**What this task involves:** Could you reproduce the lines below from the one with "Calculations on an O atom (bonded to 1 In and 2" through the one with "of 2.32 MHz."? Keep both ends and add nothing.

######

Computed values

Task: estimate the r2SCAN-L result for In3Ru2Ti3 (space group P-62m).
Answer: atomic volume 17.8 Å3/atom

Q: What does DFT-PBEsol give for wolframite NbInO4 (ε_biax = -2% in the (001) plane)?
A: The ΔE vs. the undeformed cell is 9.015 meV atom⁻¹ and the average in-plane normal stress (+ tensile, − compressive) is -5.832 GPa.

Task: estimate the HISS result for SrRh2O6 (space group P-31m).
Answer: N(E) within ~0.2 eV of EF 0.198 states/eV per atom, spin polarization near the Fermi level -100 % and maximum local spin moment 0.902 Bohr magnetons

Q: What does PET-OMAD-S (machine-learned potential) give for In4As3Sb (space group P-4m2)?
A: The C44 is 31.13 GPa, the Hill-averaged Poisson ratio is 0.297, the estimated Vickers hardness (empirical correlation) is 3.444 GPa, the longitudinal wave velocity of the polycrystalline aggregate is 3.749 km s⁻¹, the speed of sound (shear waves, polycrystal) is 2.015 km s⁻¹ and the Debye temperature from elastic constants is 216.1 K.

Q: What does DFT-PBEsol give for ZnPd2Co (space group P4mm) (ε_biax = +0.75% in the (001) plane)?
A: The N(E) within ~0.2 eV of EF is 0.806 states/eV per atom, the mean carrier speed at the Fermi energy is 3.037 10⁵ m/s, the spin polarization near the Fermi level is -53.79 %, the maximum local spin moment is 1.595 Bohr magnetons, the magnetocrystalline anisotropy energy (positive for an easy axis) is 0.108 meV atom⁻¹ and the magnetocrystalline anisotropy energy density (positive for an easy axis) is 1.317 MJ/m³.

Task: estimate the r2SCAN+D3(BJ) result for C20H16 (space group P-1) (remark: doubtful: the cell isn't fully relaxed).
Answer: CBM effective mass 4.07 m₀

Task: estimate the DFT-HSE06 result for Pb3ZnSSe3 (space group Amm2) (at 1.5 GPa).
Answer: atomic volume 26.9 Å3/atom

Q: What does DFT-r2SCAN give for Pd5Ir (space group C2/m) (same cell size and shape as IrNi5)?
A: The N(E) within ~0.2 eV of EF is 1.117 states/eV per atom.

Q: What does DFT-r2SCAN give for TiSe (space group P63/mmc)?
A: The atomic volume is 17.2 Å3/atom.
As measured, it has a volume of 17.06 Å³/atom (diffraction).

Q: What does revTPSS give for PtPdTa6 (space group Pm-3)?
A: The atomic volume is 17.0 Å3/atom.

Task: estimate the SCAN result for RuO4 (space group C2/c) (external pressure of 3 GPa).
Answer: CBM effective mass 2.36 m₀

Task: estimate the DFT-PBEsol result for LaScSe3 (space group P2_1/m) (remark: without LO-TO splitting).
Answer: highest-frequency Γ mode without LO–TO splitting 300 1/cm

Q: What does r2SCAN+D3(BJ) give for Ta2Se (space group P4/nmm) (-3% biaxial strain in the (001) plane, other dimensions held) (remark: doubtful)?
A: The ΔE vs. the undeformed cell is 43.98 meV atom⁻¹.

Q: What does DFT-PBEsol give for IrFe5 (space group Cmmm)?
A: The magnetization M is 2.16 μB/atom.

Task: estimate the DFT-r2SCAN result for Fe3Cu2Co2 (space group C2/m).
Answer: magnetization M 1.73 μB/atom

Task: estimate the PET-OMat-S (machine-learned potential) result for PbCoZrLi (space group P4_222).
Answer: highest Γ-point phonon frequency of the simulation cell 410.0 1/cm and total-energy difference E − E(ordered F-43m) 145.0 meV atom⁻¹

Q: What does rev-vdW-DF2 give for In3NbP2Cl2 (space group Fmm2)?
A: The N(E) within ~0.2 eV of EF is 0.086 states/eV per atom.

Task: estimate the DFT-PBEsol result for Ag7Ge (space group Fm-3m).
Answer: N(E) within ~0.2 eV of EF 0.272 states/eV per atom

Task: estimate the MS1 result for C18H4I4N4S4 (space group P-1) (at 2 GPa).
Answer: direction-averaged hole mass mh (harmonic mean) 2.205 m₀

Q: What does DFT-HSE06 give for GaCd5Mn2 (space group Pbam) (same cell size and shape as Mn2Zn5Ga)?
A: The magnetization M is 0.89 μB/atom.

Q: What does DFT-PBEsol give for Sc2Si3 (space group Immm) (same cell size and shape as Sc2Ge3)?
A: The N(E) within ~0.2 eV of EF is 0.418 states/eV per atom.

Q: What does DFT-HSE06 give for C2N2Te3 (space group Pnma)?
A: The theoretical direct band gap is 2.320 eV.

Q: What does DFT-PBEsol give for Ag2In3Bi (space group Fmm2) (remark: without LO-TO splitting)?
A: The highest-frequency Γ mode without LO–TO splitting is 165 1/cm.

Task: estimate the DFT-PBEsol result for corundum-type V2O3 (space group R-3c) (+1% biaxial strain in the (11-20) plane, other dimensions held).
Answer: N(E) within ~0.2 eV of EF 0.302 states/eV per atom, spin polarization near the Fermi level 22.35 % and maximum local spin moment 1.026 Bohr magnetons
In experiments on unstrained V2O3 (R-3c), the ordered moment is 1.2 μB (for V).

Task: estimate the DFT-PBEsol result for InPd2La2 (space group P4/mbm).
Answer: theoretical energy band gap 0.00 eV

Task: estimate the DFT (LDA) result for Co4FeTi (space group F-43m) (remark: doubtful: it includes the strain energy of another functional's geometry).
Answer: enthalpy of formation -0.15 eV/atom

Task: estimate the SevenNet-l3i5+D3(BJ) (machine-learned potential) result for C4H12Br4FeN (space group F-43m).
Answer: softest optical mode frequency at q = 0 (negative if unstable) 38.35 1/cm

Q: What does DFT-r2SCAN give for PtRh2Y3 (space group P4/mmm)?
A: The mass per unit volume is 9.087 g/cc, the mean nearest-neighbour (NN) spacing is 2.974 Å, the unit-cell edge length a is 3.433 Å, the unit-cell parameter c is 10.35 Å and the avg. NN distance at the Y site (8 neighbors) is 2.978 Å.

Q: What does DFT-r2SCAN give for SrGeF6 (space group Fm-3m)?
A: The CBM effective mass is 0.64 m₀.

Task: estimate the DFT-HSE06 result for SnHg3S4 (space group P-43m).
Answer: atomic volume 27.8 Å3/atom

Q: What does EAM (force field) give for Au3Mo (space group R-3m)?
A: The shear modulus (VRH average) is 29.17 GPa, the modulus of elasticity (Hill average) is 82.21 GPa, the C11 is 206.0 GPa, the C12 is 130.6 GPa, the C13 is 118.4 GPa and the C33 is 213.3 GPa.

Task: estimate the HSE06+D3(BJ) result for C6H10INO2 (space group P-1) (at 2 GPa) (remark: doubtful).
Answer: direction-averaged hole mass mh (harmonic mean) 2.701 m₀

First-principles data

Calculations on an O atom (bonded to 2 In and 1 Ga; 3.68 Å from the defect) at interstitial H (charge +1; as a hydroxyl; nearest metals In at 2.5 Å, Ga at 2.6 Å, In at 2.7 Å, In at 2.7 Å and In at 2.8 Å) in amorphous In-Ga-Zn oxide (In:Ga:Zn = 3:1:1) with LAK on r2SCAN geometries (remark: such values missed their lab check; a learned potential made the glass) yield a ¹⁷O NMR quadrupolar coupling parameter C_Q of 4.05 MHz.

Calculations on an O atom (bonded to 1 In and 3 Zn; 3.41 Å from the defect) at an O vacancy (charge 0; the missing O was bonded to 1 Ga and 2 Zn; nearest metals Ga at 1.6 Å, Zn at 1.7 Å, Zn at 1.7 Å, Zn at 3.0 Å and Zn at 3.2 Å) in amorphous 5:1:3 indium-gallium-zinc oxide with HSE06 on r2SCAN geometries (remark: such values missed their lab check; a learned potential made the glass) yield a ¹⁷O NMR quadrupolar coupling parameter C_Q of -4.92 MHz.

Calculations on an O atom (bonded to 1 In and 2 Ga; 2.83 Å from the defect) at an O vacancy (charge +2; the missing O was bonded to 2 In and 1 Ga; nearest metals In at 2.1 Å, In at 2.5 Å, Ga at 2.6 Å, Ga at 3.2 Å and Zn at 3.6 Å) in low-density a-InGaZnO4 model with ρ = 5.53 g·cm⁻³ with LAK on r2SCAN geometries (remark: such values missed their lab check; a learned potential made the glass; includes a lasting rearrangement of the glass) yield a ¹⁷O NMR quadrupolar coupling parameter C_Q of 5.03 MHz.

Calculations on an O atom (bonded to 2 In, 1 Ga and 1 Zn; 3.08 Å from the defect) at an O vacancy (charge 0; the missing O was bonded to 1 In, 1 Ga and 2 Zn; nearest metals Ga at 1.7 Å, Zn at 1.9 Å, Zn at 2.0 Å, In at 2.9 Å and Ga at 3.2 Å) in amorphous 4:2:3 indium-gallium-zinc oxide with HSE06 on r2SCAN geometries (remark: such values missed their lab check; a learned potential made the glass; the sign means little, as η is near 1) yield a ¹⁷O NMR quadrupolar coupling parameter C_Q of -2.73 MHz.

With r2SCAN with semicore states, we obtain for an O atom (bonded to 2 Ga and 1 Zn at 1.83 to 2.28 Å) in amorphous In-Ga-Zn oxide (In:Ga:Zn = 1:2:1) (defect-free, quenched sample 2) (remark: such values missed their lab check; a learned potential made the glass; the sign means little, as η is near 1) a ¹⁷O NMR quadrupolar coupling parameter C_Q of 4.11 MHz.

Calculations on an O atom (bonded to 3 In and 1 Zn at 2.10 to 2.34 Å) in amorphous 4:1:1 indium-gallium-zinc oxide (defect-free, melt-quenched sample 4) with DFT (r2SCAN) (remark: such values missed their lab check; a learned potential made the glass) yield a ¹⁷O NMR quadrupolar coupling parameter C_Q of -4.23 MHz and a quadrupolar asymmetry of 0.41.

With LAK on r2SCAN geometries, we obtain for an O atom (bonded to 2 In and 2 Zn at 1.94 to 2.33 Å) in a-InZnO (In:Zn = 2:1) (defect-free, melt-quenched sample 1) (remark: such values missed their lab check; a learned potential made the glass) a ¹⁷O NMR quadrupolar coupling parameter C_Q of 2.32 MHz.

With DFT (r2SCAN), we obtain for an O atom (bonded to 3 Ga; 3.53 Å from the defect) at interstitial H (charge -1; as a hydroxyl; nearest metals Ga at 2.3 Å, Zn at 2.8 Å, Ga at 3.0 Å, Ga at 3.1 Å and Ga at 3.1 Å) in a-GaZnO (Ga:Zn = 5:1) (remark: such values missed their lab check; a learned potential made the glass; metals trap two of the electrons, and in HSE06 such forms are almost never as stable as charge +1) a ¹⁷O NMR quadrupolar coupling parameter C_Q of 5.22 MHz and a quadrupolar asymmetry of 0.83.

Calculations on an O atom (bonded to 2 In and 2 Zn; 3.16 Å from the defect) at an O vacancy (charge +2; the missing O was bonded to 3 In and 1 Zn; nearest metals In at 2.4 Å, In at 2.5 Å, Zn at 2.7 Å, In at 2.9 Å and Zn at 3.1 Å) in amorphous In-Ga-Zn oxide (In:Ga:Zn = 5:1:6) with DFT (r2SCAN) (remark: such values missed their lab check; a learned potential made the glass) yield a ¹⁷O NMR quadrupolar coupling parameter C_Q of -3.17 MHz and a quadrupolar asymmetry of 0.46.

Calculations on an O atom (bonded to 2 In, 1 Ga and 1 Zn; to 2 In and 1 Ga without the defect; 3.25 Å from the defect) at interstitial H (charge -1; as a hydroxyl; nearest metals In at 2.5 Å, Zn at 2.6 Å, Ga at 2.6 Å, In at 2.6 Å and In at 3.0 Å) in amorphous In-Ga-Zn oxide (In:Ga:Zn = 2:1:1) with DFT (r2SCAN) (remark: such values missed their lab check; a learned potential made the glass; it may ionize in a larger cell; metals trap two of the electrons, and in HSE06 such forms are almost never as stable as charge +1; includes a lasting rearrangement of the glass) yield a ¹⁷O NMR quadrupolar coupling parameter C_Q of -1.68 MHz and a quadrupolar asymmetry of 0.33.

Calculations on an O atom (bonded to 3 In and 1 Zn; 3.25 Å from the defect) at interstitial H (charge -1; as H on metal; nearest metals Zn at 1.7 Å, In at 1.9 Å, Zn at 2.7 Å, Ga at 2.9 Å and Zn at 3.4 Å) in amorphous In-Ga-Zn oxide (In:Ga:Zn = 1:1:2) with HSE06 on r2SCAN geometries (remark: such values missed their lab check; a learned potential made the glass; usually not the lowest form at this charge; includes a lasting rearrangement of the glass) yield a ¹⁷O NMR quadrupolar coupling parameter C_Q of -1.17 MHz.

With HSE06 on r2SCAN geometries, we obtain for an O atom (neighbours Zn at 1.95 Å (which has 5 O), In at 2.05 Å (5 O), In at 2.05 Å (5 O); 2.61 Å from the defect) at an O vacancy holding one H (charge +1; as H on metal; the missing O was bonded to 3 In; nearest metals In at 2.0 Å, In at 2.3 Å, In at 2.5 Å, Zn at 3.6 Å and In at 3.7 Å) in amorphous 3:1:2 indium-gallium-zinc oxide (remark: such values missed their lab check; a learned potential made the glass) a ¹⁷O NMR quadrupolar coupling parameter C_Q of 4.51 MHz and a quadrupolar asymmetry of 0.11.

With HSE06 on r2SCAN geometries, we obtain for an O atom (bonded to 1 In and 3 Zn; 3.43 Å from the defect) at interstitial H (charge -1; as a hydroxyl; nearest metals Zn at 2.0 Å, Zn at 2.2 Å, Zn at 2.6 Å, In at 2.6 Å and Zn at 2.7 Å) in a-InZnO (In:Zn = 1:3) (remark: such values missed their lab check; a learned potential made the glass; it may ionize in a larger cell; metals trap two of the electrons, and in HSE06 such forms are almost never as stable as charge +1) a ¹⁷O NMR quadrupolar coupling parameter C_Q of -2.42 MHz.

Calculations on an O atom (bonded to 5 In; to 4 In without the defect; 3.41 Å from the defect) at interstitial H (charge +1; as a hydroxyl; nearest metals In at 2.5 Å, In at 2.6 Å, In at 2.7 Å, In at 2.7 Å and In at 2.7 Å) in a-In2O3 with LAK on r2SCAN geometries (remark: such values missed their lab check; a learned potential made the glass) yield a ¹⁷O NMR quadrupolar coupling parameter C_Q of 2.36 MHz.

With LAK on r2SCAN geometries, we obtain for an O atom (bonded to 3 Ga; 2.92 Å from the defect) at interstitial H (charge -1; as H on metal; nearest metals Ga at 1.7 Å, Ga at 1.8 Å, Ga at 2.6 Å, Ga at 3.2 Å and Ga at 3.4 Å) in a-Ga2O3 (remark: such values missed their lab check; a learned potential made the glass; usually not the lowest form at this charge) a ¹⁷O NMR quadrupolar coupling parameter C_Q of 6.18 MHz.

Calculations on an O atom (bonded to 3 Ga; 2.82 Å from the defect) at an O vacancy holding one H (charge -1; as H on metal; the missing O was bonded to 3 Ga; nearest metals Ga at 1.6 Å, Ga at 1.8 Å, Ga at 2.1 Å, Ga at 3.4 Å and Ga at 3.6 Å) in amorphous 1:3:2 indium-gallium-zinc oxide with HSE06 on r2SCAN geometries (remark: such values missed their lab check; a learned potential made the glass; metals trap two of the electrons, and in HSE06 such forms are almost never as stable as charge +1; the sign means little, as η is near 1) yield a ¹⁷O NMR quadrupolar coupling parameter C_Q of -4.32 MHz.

######

**Expected output:**
Calculations on an O atom (bonded to 1 In and 2 Ga; 2.83 Å from the defect) at an O vacancy (charge +2; the missing O was bonded to 2 In and 1 Ga; nearest metals In at 2.1 Å, In at 2.5 Å, Ga at 2.6 Å, Ga at 3.2 Å and Zn at 3.6 Å) in low-density a-InGaZnO4 model with ρ = 5.53 g·cm⁻³ with LAK on r2SCAN geometries (remark: such values missed their lab check; a learned potential made the glass; includes a lasting rearrangement of the glass) yield a ¹⁷O NMR quadrupolar coupling parameter C_Q of 5.03 MHz.

Calculations on an O atom (bonded to 2 In, 1 Ga and 1 Zn; 3.08 Å from the defect) at an O vacancy (charge 0; the missing O was bonded to 1 In, 1 Ga and 2 Zn; nearest metals Ga at 1.7 Å, Zn at 1.9 Å, Zn at 2.0 Å, In at 2.9 Å and Ga at 3.2 Å) in amorphous 4:2:3 indium-gallium-zinc oxide with HSE06 on r2SCAN geometries (remark: such values missed their lab check; a learned potential made the glass; the sign means little, as η is near 1) yield a ¹⁷O NMR quadrupolar coupling parameter C_Q of -2.73 MHz.

With r2SCAN with semicore states, we obtain for an O atom (bonded to 2 Ga and 1 Zn at 1.83 to 2.28 Å) in amorphous In-Ga-Zn oxide (In:Ga:Zn = 1:2:1) (defect-free, quenched sample 2) (remark: such values missed their lab check; a learned potential made the glass; the sign means little, as η is near 1) a ¹⁷O NMR quadrupolar coupling parameter C_Q of 4.11 MHz.

Calculations on an O atom (bonded to 3 In and 1 Zn at 2.10 to 2.34 Å) in amorphous 4:1:1 indium-gallium-zinc oxide (defect-free, melt-quenched sample 4) with DFT (r2SCAN) (remark: such values missed their lab check; a learned potential made the glass) yield a ¹⁷O NMR quadrupolar coupling parameter C_Q of -4.23 MHz and a quadrupolar asymmetry of 0.41.

With LAK on r2SCAN geometries, we obtain for an O atom (bonded to 2 In and 2 Zn at 1.94 to 2.33 Å) in a-InZnO (In:Zn = 2:1) (defect-free, melt-quenched sample 1) (remark: such values missed their lab check; a learned potential made the glass) a ¹⁷O NMR quadrupolar coupling parameter C_Q of 2.32 MHz.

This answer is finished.